We present a new minimalistic approach to indoor exploration: minimal sensing, minimal prior map knowledge, and minimal underlying geometry needed to facilitate building a full visual scene representation. We use a single camera and a floorplan to facilitate both localization and building a neural scene representation of the explored building, with a small robotic vehicle to carry out the exploration. A strong emphasis on modularity of components is also placed. The beauty of this minimalistic approach is that it serves the application-driven motivation for this research: widespread use, easy and fast deployment, and usage of ubiquitous information and equipment.

Our research combines both the classical and deep learning worlds, harnessing the strengths of each where they thrive. We introduce a novel neural scene representation that scales to full indoor buildings for view synthesis, describing it with a space of local neural rendering functions across the building which facilitates infusing prior meta-knowledge into the learning. Shared knowledge of performing neural rendering from various vantage points in the scene is realized by conditioning on similar building structure, resulting in accelerated learning for the full building. We demonstrate learning such a neural scene representation for view synthesis in around 15 minutes (versus days if prior work were directly used) on a single commodity GPU and rendering in real-time at 64 Hz, allowing for immersive visual experiences.

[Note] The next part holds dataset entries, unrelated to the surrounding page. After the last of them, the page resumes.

- gas-phase silylation reaction MoCl4 + SiHCl3 → Mo(SiCl3)Cl3 + HCl: PW6B95-D3(BJ)//ωB97X-D3(BJ) (ωB97X-V for some structures) (remark: not checked against measurements) H(TS) − H(separated reactants) at 298 K on the triplet (S = 1) surface 145.2 kJ/mol
- gas-phase reaction SiCl3N(C(CH3)(NCH(CH3)2))(CH(CH3)2) → CH3CH(CH3)NC(CH3)NC(CH3)CH3 + SiHCl3: r2SCAN+rVV10//PBE0-D3(BJ) (remark: the same calculation in ωB97M-V missed its lab check on main-group barriers) single-step activation enthalpy at 298 K 197.9 kJ/mol
- abstraction SiH(CH3)3(g) + O(g) → SiH(CH2)(CH3)2(g) + OH(g): ωB97M-V//ωB97X-D3(BJ) (remark: this method missed its lab check on activation energies) H(TS) − H(separated reactants) at 298 K on the triplet (S = 1) surface 16.5 kJ/mol
- the gas-phase reaction PtCp2 + H2O → PtCp(OH) + CpH: CCSD(T)//PBE0-D3(BJ) (remark: not checked against measurements; the saddle lies below the separated products; the barrier from the reactants' complex may be much higher) enthalpy of activation at 298 K (one step, relative to separated reactants) 66.9 kJ/mol
- the gas-phase addition OsO4 + SiH4 → OsO2(SiH3O)(OH): CCSD(T)//ωB97X-D3(BJ) (remark: not checked against measurements; its basis overbinds saddles with such heavy atoms, so the barrier is probably too low) 298 K activation enthalpy for the singlet channel measured from the separated-reactant asymptote 71.3 kJ/mol
- protolysis reaction Al(CH3)3(g) + CH3CH(CH3)OH(g) → Al(CH3CH(CH3)O)(CH3)2(g) + CH4(g): ωB97M-V//ωB97X-D3(BJ) (remark: this method missed its lab check on activation energies) 298 K activation enthalpy for the singlet channel measured from the separated-reactant asymptote -24.5 kJ/mol
- gas-phase reaction Ru(C2H5)Cp(CO) + Si(OH)2(OSiH3)2 → RuH(OSi(OH)(OSiH3)2)(C2H5)Cp(CO), second reactant: a molecular model of a geminal silanol; surface modeled: silica: r2SCAN-D4//ωB97X-D3(BJ) (remark: not checked against measurements) 298 K activation enthalpy for the singlet channel measured from the separated-reactant asymptote 43.6 kJ/mol
- the gas-phase reaction WF6 + Si(OSiH3)3 → WF5 + SiF(OSiH3)3, second reactant: a molecular model of an E′ centre, which is a threefold Si with an unpaired electron; surface modeled: silica: ωB97M-V//ωB97X-D3(BJ) (remark: not checked against measurements; strong spin-orbit coupling is left out) enthalpy barrier at 298 K with respect to the free reactants on the doublet potential energy surface -1.7 kJ/mol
Calculated properties

ScMg2Al20 (Amm2, orthorhombic) (NSP calculation) was studied in DFT (r2SCAN), where its volume equals 16.6 Å³/atom. Li2ZnO2 (P-4m2, tetragonal) was studied in DFT (r2SCAN), where its net moment equals 0.00 μB/atom. Mg2P2Se6 (R-3) was studied in r2SCAN+rVV10, where its theoretical band gap equals 2.44 eV. Within PBEsol, Si: silicon with 2 Pt and 2 H added, structure 35f21c is found to have an energy from the start of 0.17 eV.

Indoor exploration also requires accurate global positioning. As such, we investigate indoor localization with our minimalistic approach in a comprehensive manner. We formulate a core methodology of integrating a floorplan with a monocular camera, forming the basis for multiple positioning systems which solve for global position, orientation, and scale. We explore the theoretical analysis of planar criteria related to visual features which allow unique global positioning solutions to be recovered. We develop multiple algorithms to handle various necessary components of indoor localization, such as extracting planes from scale-ambiguous monocular 3d pointclouds, associating extracted planes with floorplan walls, recovering the scale factor from wall-plane pairs, and integrating soft vehicle and floorplan constraints in an optimization to refine global poses.

We introduce multiple global positioning systems which are modular with respect to the underlying monocular SLAM algorithm, allowing our work to naturally grow with continued progress in the computer vision community. We demonstrate how we can achieve global localization with a very lightweight computational overhead of 0.1% compared to the underlying Bundle Adjustment optimization. We present both optimization-based and probabilistic approaches and evaluate on custom-created synthetic datasets, simulation datasets, and real-world datasets experimented using a custom designed-and-built small robotic vehicle.